One possibility is soft memory errors in the RAM. Using ECC RAM
reduces the likely to a vanishingly small probability and has long
been the normal hardware for high quality systems. But cheaper
commodity hardware desktops designed to run a well known commercial OS
these days uses cheaper non-ECC RAM since it doesn't make sense to be
more reliable than the target OS. Linux tends to expose these systems
since it is very reliable in and of itself.

Another possibility is a kernel bug either in the main kernel core or
in a device driver. Device drivers have a higher incidence of bugs
especially for unique low use niche hardware. Popular devices are
better tested than hardware that only three people in the world use.
But kernel bugs in the public code are rare. When found those are
fixed pretty quickly.

A third more common case is when closed source proprietary drivers are
loaded into the kernel such as a vendor's graphics driver. Because
those are closed source there isn't any public review. Bugs there are
frustrating to all since they can't be debugged by anyone but the
vendor and the vendor doesn't usually have access to your system nor
motivation to debug your system. For high reliability you should
avoid loading any closed source proprietary driver, unless you
yourself are the author of it.

> 2. What are Debian/kernel's adaptations to prevent such problems from
> arising?

Debian adds few patches over and above the standard stock Linux
kernel. Basically in this area (as far as I know) you are getting the
stock upstream Linux kernel capability.

Bob
From: Merciadri Luca on
Bob Proulx wrote:
> Merciadri Luca wrote:
>
>> When a computer stays turned on for a long amount of time, some problems
>> could arise. I have the following questions:
>>
>> 1. What habitually makes a computer 'running Linux) go down (except
>> electric problems)?
>>
>
> One possibility is soft memory errors in the RAM. Using ECC RAM
> reduces the likely to a vanishingly small probability and has long
> been the normal hardware for high quality systems.
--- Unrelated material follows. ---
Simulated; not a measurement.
{"formula": "TiPo", "space_group": "P6_3/mmc", "property": "surface energy and work function", "of": {"face": "(0 0 0 1)", "termination": "half a plane of Po, with Ti at 1.75 Å beneath it as cut"}, "method": {"name": "r²SCAN on a slab", "program": "dft", "known_error": "In our r²SCAN tests on four faces of Fe and Ni, work functions were 0.25 to 1.0 eV too low, and Fe's mean surface energy matched measurement; other magnets' are untested."}, "notes": ["The surface stress is rough: in our test on one face of a metal, it went from 0.8 to 1.9 N/m with the mesh and the thickness.", "The moments are sizes, for each element's outermost atoms, however deep those lie. Each is within a sphere whose radius is about 0.4 of its atom's shortest bond, so a change in that bond at the face changes the value by that alone.", "The cut leaves half of one plane on each side, and a face that ends in a whole plane can have very different values.", "The cut breaks 20.0 Ti–Po (2.96 to 2.99 Å) and 6.7 Ti–Ti (3.49 Å) bonds per nm², for the two new faces together.", "The values leave out spin–orbit coupling.", "The remaining notes are on the crystal's structure and ground state.", "A real form can lie above another if it is made at high pressure or temperature. DFT can also misrank two forms, as r²SCAN puts rutile above anatase, and hcp Co above bcc.", "Nearly all the compounds of Po from which the hull is built are copies of like elements' compounds, so a missing competing phase is likelier than usual.", "A non-collinear magnetic order, of which none was calculated, may be lower.", "r²SCAN can give a metal moments that are too large, or that the real one lacks, and can choose the wrong order."], "caution": "Some of these results are doubtful; see the notes after them.", "values": {"surface_energy_J_per_m2": null, "work_function_eV": 4.44, "tensile_surface_stress_averaged_over_directions_N_per_m": -0.2, "outer_atoms_move_out_from_slab_middle_A": {"Po": -0.43}, "moment_within_spheres_of_topmost_atoms_μB": {"Ti": 0.45}, "their_moment_within_spheres_in_the_crystal_μB": {"Ti": 1.55}}, "structure": {"cell": {"a": 4.161, "c": 6.986}, "sites": [["Ti", "2a", 0, 0, 0], ["Po", "2c", "1/3", "2/3", 0.25]], "relaxed_in": "r²SCAN", "starting_structure": "a measured one from the Crystallography Open Database", "slab": {"atoms": 32, "thickness_A": 14.0, "surface_cell": {"a": 7.33, "b": 8.17, "gamma": 90.0}}}, "ground_state": {"method": "r²SCAN", "program": "dft", "energy_above_hull_meV_per_atom": 142, "magnetic_order": "antiferromagnetic"}, "notes_on_the_results": {"notes": ["Relaxed in a learned potential, the crystal would itself distort in this face's cell. That may have lowered the surface energy by up to 0.29 J/m², so it isn't given as a value. The slab's free planes may have distorted too, so its other values are less sure.", "Relaxing forms new Ti–Ti bonds of 2.70 Å in place of severed ones.", "It moves Ti atoms by up to 2.5 Å, so the values are of a face that has rearranged, and may no longer end as it was cut.", "The slab was started in the crystal's magnetic order, and no other was tried, but the spins of some Ti atoms near a face turned over.", "The slab is bare and stoichiometric. A learned potential (PET-MAD) chose its cut and starting positions, from which r²SCAN relaxed it, with its middle held. A reconstruction may have been missed, and no other thickness was tried.", "The remaining notes are on the crystal's structure and ground state.", "Its volume ends 16% larger and its cell's c ends 6% longer than in the measured structure from which it began, which is beyond the usual error.", "Another structure of this formula, one built by analogy with a form of TiTe, in space group P4/nmm, lies 102 meV per atom below the crystal.", "In its magnetic order, a distortion strains the crystal by up to 1.8% and shifts atoms by up to 0.02 Å, which is averaged out in the structure that is given.", "Spin–orbit coupling takes the ground state's density of states at the Fermi level from 0.69 to 0.49 per eV per atom. So large a change may come from a sharp peak, and is then unreliable."]}, "run_times": {"this_property": ["The learned potential PET-MAD, first guess at the structure, which DFT may not use (8 atoms): 12 s on 4 vCPUs (AMD EPYC).", "The learned potential PET-MAD, screening and relaxations of candidate slabs, 3 runs (at most 96 atoms): from 70 s (1 face) to 6.8 min (13 faces) on 16 vCPUs (AMD EPYC), summing to 9.2 min.", "r²SCAN relaxation in a fixed cell, with its SCF unconverged, 2 runs (64 atoms, 15 k-points, spin-polarised, cell with vacuum): 2.2 to 4.0 h each on 32 vCPUs (Intel Xeon).", "r²SCAN relaxation in a fixed cell, with its SCF unconverged (32 atoms, 25 k-points, spin-polarised, cell with vacuum): 53 min on 16 vCPUs (AMD EPYC).", "r²SCAN relaxation in a fixed cell, out of memory (64 atoms, 15 k-points, spin-polarised, cell with vacuum): 5 s on 32 vCPUs (AMD EPYC).", "r²SCAN relaxation in a fixed cell (32 atoms, 25 k-points, spin-polarised, cell with vacuum, 7 steps): 3.5 h on 32 vCPUs (AMD EPYC).", "r²SCAN relaxation in a fixed cell (16 atoms, 54 k-points, spin-polarised, cell with vacuum, 6 steps): 8.1 min on 16 vCPUs (AMD EPYC).", "r²SCAN single point, 4 runs (spin-polarised): from 51 s (8 atoms, 1,008 k-points) to 43 min (32 atoms, 56 k-points, cell with vacuum) on 16 vCPUs (AMD EPYC), summing to 50 min.", "Together these used 341 vCPU-hours.", "These runs were for 3 cuts of its faces together."]}}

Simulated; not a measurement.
{"formula": "Sr3CaV4O12", "space_group": "P2/m", "property": "effective masses", "method": {"name": "r²SCAN+U without spin–orbit coupling or phonons, as the bare bands' conductivity masses, averaged over each edge's carriers at 300 K", "program": "The DFT code and BoltzTraP2 26.3.1"}, "notes": ["A carrier's mass is the harmonic mean over directions.", "The distance to the next band is the least at one k-point, among the states within 0.1 eV of the edge.", "The moments are held in their order, which a real crystal may have lost at 300 K. Another order, even of nearly the same energy, can halve or double a heavy mass.", "Values are capped at 50 mₑ. A heavier mass is only rough, and the interpolation's noise can make it far too light.", "The calculated cell is nearly 8 copies of a smaller one. That folds the bands, so the next band can be the same one, brought from another wavevector.", "These masses can depend strongly on the U, and with the same U two codes differed by a quarter in one of our tests. Real carriers in such a crystal may hop as small polarons, which are left out.", "The remaining notes are on the crystal's structure and ground state.", "r²SCAN+U can choose the wrong magnetic order, or give one to a crystal that really has none.", "A U can give moments to a compound with one d electron that really has none, as it does the metal SrVO₃, and VO₂, whose ions really pair."], "caution": "Some of these results are doubtful; see the notes after them.", "values": {"electron_mass_mₑ": 0.73, "electron_masses_by_direction_mₑ": {"at 31° from [101]": 0.47, "at 6° from [10−1]": 0.5, "along b": "over 50"}, "electron_density_of_states_mass_mₑ": 1.8, "effective_density_of_conduction_states_at_300_K_per_cm3": 6.2e+19, "distance_to_the_next_conduction_band_of_its_spin_eV": 0.66, "hole_mass_mₑ": 4.9, "hole_masses_by_direction_mₑ": {"at 19° from [101]": 2.9, "at 18° from [10−1]": 7.3, "along b": 8.0}, "hole_density_of_states_mass_mₑ": 10, "effective_density_of_valence_states_at_300_K_per_cm3": 8.4e+20, "distance_to_the_next_valence_band_of_its_spin_eV": 0.0}, "structure": {"cell": {"a": 5.358, "b": 3.936, "c": 10.757, "beta": 90.27}, "sites": [["Sr", "1a", 0, 0, 0], ["Sr", "2m", 0.4981, 0, 0.7497], ["Ca", "1c", 0, 0, 0.5], ["V", "1e", 0.5, 0.5, 0], ["V", "1h", 0.5, 0.5, 0.5], ["V", "2n", -0.0022, 0.5, 0.7462], ["O", "1d", 0.5, 0, 0], ["O", "1g", 0.5, 0, 0.5], ["O", "2m", -0.0006, 0, 0.7431], ["O", "2n", 0.2544, 0.5, 0.8605], ["O", "2n", 0.2718, 0.5, 0.359], ["O", "2n", 0.2254, 0.5, 0.6041], ["O", "2n", 0.2437, 0.5, 0.1125]], "relaxed_in": "r²SCAN+U (U = 1 eV on V)", "starting_structure": "a calculated one from the Materials Project"}, "ground_state": {"method": "r²SCAN+U", "program": "dft", "energy_above_hull_meV_per_atom": 32, "magnetic_order": "antiferromagnetic"}, "notes_on_the_results": {"notes": ["Electrons: 0.47 mₑ at 31° from [101], 0.50 at 6° from [10−1] and 5600 along b, with a harmonic mean of 0.73. Their density-of-states mass, with all bands and valleys, is 1.82 mₑ. At the edge's own wavevector, the next band of its spin lies 0.74 eV higher. Among the states within 0.1 eV of the edge, that vertical distance falls to about 0.66 eV.", "The gap of these bands, 0.13 eV, is well under HSE06's, 1.51, but HSE06 can overstate the gaps of such compounds, so either may be the nearer.", "The real crystal may be a metal, without these band edges."], "on_the_method": {"known_error": "We have no test on magnets or on bands as narrow as its holes', whose masses depend strongly on the functional and the U, and whose real carriers often hop as small polarons."}}, "run_times": {"this_property": ["r²SCAN+U single point with band energies, 7 runs (40 atoms, 96 k-points, spin-polarised): from 30 s (bands at 2 k-points) to 2.6 min (bands at 320 k-points) on 16 vCPUs (AMD EPYC), summing to 13 min.", "BoltzTraP2, band interpolation and Boltzmann transport (40 atoms, 10 bands, 657 irreducible k-points): 20 s on 4 vCPUs (AMD EPYC).", "Together these used 3.4 vCPU-hours."]}}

But cheaper
> commodity hardware desktops designed to run a well known commercial OS
> these days uses cheaper non-ECC RAM since it doesn't make sense to be
> more reliable than the target OS. Linux tends to expose these systems
> since it is very reliable in and of itself.
>
Thanks.
> Another possibility is a kernel bug either in the main kernel core or
> in a device driver. Device drivers have a higher incidence of bugs
> especially for unique low use niche hardware. Popular devices are
> better tested than hardware that only three people in the world use.
> But kernel bugs in the public code are rare. When found those are
> fixed pretty quickly.
>
Okay.
> A third more common case is when closed source proprietary drivers are
> loaded into the kernel such as a vendor's graphics driver. Because
> those are closed source there isn't any public review. Bugs there are
> frustrating to all since they can't be debugged by anyone but the
> vendor and the vendor doesn't usually have access to your system nor
> motivation to debug your system. For high reliability you should
> avoid loading any closed source proprietary driver, unless you
> yourself are the author of it.
>
Sure.
>> 2. What are Debian/kernel's adaptations to prevent such problems from
>> arising?
>>
> Debian adds few patches over and above the standard stock Linux
> kernel. Basically in this area (as far as I know) you are getting the
> stock upstream Linux kernel capability.
>
Okay. Well, I'm using, on the computer which `should never fail,' Silcon
Labs' drivers for a Davis Vantage Pro 2 Wireless station (which is
connected to the computer by USB). I'm not sure if they are the CP210x
(because this is not really UART, at least to me), but they seem to be
pretty correctly integrated into the kernel. I should not worry like
this, but for a computer which needs to be turned on 24h/24, 7d/7, etc.,
it's an important thing because, for meteorological data capture, we
shall all depend on the computer's `good-will.'

--
Merciadri Luca
See http://www.student.montefiore.ulg.ac.be/~merciadri/
I use PGP. If there is an incompatibility problem with your mail
client, please contact me.


All flowers are not in one garden.

From: Bob Proulx on
Merciadri Luca wrote:
> pretty correctly integrated into the kernel. I should not worry like
> this, but for a computer which needs to be turned on 24h/24, 7d/7, etc.,
> it's an important thing because, for meteorological data capture, we
> shall all depend on the computer's `good-will.'

I have personally seen Linux based systems run for several years
without a reboot. Of course that isn't recommended since security
vulnerabilities are usually patched at least a few times a year and
security upgrades should be installed and rebooted to activate. But
just the same old "uptime wars" have been around for a while and
machines running for years without a reboot are not that unusual.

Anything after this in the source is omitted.